• What you should do
Print the lines in the listing below that fall between the line with "It has no band gap in PBEsol, and" and the line with "r2SCAN: meta-GGA DFT", those two lines included, exactly as they stand and with nothing else.

• Source records
Start of Block
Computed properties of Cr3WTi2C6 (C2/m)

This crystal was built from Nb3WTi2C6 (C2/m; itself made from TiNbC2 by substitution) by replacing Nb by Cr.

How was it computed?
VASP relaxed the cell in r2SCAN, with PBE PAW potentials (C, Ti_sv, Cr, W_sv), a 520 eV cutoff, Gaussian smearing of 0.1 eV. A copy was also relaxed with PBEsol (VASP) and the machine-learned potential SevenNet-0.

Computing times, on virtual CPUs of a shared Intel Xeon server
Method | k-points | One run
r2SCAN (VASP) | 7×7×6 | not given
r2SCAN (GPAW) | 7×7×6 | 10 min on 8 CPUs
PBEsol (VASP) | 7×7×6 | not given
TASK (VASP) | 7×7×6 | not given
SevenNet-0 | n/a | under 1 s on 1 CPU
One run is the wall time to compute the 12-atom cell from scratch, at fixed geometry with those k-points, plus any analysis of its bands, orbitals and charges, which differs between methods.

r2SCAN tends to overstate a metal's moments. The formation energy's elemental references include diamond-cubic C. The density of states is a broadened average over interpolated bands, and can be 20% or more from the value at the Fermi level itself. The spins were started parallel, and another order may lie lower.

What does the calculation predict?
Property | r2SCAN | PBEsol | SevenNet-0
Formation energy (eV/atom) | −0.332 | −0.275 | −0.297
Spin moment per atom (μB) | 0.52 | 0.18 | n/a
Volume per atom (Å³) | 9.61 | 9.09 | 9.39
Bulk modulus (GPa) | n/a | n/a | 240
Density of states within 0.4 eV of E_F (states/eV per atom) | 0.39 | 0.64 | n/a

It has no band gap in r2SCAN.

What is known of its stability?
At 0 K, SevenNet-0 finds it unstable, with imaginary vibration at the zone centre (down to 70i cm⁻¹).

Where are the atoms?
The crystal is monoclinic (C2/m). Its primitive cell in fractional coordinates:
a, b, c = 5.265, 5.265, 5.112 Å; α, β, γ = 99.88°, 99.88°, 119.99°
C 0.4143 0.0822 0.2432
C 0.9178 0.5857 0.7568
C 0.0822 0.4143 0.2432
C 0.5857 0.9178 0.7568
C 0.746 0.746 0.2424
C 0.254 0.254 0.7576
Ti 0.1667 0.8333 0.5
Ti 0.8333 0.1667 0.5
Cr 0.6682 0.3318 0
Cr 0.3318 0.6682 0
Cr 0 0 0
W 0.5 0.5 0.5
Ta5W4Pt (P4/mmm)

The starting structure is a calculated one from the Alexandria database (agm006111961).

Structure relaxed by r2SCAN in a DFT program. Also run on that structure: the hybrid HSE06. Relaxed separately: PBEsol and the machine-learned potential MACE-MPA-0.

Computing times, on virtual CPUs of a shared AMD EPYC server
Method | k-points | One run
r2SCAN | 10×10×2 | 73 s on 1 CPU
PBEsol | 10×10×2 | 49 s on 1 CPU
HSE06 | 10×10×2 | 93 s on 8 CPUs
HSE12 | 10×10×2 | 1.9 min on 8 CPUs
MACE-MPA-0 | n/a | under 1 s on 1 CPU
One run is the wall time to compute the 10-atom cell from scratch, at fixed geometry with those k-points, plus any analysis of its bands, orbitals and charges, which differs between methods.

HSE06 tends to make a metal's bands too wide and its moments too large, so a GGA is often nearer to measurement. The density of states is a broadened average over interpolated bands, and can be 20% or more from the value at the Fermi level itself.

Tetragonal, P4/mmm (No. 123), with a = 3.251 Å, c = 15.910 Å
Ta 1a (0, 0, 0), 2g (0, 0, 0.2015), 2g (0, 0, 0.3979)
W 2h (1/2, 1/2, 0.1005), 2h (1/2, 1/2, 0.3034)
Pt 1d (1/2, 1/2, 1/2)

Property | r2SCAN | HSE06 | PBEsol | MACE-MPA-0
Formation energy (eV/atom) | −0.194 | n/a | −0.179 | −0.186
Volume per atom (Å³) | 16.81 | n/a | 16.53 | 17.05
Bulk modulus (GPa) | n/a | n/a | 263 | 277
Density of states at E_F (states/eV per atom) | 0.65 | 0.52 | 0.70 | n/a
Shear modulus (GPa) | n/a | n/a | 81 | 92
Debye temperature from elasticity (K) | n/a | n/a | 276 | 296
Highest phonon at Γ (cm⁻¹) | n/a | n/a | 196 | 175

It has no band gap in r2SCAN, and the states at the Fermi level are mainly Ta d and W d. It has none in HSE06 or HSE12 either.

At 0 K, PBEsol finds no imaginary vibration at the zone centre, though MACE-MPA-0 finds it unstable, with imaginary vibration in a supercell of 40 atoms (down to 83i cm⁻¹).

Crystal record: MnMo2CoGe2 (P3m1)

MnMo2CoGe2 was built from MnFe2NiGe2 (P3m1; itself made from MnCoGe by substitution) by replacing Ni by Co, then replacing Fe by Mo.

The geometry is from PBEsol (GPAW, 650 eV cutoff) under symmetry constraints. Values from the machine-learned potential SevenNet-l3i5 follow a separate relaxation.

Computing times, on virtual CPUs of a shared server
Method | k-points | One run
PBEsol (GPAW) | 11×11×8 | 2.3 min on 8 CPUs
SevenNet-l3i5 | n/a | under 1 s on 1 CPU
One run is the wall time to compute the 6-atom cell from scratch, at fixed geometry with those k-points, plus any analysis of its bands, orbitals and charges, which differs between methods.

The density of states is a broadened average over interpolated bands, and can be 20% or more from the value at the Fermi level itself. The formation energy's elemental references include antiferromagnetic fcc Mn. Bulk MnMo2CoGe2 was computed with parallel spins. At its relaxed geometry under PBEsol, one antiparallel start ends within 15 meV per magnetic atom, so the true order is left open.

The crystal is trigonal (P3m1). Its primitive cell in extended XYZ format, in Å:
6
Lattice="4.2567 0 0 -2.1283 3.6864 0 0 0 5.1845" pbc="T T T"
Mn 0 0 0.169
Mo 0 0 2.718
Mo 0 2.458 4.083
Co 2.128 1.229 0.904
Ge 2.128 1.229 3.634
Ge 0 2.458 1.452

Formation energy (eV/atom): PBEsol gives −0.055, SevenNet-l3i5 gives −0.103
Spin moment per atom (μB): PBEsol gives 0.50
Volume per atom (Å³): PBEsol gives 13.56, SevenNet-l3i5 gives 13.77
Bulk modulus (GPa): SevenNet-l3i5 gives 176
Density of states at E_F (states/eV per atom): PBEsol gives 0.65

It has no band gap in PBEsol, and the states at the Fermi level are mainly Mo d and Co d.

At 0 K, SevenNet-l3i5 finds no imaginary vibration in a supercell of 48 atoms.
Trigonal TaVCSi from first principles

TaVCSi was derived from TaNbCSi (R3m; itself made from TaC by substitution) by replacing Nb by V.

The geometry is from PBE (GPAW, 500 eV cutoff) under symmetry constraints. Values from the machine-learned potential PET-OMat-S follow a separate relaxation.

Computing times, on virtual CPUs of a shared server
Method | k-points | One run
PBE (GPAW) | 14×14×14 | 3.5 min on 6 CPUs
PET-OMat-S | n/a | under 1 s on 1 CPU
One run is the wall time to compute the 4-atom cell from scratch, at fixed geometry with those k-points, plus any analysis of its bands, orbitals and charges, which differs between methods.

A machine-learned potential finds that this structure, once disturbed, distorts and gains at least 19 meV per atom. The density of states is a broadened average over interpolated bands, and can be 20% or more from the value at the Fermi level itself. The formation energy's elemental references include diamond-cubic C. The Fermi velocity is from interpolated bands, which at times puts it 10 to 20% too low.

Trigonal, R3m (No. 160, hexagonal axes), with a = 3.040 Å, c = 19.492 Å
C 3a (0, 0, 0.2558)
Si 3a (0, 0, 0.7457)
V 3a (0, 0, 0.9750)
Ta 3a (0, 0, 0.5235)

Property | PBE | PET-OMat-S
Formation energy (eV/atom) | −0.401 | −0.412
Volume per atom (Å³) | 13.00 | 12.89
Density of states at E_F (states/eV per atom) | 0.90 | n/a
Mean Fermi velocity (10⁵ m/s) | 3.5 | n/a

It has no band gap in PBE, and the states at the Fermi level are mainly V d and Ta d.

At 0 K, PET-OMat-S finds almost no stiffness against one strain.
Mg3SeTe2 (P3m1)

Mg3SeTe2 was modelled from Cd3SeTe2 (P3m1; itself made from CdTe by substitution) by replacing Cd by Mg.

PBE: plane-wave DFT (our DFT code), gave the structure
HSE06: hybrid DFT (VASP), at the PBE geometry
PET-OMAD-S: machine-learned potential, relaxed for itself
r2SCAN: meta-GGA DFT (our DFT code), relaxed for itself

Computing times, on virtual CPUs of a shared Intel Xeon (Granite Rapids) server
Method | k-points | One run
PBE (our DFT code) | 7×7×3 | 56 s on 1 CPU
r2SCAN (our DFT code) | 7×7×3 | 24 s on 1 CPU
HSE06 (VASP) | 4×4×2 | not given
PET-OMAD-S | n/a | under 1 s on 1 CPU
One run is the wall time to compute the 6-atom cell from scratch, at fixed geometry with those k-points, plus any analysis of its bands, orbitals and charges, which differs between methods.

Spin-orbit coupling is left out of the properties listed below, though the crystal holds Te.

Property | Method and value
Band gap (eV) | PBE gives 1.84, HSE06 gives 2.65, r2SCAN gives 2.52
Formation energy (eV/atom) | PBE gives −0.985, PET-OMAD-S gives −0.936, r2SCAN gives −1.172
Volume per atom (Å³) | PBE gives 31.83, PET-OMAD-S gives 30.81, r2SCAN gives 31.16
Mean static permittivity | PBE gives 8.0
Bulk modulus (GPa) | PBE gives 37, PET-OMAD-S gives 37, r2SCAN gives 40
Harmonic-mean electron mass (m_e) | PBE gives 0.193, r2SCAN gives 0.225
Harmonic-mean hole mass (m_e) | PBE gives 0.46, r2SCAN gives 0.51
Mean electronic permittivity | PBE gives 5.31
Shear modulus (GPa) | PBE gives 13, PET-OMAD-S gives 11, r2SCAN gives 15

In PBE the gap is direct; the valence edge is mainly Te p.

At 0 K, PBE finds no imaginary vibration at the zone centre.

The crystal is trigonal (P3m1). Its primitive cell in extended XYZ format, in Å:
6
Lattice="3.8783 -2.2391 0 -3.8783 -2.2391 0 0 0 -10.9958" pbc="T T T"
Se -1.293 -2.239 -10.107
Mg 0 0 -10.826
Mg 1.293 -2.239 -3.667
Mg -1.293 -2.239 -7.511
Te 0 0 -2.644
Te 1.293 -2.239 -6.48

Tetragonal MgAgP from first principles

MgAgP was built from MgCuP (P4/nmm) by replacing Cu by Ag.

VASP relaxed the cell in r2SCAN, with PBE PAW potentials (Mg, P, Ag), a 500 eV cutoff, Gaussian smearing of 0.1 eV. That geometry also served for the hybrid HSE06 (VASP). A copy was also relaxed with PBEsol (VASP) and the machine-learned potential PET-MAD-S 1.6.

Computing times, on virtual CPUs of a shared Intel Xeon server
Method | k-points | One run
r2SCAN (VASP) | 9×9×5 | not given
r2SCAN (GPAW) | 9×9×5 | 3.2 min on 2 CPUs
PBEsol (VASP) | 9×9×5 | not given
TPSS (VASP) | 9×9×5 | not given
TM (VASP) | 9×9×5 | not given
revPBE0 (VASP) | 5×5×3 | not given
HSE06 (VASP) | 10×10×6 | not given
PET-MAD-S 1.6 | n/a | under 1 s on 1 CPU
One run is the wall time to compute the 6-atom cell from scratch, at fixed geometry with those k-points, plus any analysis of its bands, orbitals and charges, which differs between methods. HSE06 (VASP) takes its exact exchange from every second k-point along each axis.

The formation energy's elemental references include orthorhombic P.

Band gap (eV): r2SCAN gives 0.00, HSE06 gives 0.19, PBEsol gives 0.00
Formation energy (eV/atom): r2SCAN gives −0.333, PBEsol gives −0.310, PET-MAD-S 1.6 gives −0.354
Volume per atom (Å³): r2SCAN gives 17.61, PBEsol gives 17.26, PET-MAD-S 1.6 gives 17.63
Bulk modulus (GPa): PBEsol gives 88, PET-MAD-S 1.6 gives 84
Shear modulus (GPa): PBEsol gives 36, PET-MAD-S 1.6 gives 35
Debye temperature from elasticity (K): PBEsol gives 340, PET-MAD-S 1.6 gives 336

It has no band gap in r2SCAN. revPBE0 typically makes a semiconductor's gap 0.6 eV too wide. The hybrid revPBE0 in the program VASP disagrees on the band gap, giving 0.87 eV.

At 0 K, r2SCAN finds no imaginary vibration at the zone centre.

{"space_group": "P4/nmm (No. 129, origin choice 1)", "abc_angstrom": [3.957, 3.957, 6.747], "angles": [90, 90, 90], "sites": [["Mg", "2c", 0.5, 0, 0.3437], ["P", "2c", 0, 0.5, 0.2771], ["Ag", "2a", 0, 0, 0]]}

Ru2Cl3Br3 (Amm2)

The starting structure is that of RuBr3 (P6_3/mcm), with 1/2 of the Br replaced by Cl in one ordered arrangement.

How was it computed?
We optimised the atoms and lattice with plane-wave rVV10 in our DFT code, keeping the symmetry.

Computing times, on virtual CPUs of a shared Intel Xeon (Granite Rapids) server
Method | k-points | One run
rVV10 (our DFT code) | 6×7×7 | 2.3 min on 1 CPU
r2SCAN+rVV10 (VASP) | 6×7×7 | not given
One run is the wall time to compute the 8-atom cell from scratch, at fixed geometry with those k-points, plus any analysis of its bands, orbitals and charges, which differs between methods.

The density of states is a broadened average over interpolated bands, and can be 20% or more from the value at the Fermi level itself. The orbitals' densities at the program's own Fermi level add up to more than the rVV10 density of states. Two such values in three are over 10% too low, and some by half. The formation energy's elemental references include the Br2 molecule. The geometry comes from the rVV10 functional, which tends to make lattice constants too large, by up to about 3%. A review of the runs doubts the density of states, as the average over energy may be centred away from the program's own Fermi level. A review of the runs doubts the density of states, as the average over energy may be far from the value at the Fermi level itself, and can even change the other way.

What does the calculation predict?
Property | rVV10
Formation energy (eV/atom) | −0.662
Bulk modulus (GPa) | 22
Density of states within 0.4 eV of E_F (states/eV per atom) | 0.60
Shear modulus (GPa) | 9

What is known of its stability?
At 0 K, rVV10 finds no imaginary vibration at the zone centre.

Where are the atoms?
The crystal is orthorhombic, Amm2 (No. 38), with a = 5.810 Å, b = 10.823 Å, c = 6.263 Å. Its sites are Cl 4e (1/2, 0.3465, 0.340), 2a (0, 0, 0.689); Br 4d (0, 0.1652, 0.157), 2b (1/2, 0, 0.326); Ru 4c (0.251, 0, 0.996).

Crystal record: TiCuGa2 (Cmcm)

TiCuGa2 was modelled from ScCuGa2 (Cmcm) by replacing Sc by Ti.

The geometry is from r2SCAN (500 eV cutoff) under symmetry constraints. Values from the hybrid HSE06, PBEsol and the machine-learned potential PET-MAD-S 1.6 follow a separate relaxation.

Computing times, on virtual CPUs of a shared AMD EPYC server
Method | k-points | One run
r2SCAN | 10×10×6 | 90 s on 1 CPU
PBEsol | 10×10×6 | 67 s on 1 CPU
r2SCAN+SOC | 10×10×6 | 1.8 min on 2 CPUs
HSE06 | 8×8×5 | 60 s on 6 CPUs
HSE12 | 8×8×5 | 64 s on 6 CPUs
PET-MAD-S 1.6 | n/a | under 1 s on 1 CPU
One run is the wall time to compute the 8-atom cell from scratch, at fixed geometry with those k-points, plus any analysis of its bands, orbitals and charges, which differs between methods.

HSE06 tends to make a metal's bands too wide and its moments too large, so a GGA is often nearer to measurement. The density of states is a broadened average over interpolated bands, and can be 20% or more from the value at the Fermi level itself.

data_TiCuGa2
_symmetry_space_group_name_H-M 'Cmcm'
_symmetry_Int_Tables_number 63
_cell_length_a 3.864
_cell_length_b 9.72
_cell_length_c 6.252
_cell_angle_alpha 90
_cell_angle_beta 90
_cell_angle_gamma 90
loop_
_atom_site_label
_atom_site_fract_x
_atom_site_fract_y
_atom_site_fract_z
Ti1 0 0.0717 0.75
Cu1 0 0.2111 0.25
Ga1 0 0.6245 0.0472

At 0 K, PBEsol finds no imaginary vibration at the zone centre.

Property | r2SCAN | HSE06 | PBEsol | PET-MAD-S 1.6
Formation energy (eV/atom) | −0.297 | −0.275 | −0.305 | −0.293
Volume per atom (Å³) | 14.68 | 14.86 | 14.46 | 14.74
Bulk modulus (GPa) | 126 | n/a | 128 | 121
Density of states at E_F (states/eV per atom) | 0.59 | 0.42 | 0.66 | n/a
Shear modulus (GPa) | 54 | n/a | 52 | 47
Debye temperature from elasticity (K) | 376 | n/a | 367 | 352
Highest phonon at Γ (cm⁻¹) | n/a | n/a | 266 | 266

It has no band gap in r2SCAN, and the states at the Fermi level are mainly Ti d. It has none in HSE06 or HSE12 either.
End of Block
• Response to the task
It has no band gap in PBEsol, and the states at the Fermi level are mainly Mo d and Co d.

At 0 K, SevenNet-l3i5 finds no imaginary vibration in a supercell of 48 atoms.
Trigonal TaVCSi from first principles

TaVCSi was derived from TaNbCSi (R3m; itself made from TaC by substitution) by replacing Nb by V.

The geometry is from PBE (GPAW, 500 eV cutoff) under symmetry constraints. Values from the machine-learned potential PET-OMat-S follow a separate relaxation.

Computing times, on virtual CPUs of a shared server
Method | k-points | One run
PBE (GPAW) | 14×14×14 | 3.5 min on 6 CPUs
PET-OMat-S | n/a | under 1 s on 1 CPU
One run is the wall time to compute the 4-atom cell from scratch, at fixed geometry with those k-points, plus any analysis of its bands, orbitals and charges, which differs between methods.

A machine-learned potential finds that this structure, once disturbed, distorts and gains at least 19 meV per atom. The density of states is a broadened average over interpolated bands, and can be 20% or more from the value at the Fermi level itself. The formation energy's elemental references include diamond-cubic C. The Fermi velocity is from interpolated bands, which at times puts it 10 to 20% too low.

Trigonal, R3m (No. 160, hexagonal axes), with a = 3.040 Å, c = 19.492 Å
C 3a (0, 0, 0.2558)
Si 3a (0, 0, 0.7457)
V 3a (0, 0, 0.9750)
Ta 3a (0, 0, 0.5235)

Property | PBE | PET-OMat-S
Formation energy (eV/atom) | −0.401 | −0.412
Volume per atom (Å³) | 13.00 | 12.89
Density of states at E_F (states/eV per atom) | 0.90 | n/a
Mean Fermi velocity (10⁵ m/s) | 3.5 | n/a

It has no band gap in PBE, and the states at the Fermi level are mainly V d and Ta d.

At 0 K, PET-OMat-S finds almost no stiffness against one strain.
Mg3SeTe2 (P3m1)

Mg3SeTe2 was modelled from Cd3SeTe2 (P3m1; itself made from CdTe by substitution) by replacing Cd by Mg.

PBE: plane-wave DFT (our DFT code), gave the structure
HSE06: hybrid DFT (VASP), at the PBE geometry
PET-OMAD-S: machine-learned potential, relaxed for itself
r2SCAN: meta-GGA DFT (our DFT code), relaxed for itself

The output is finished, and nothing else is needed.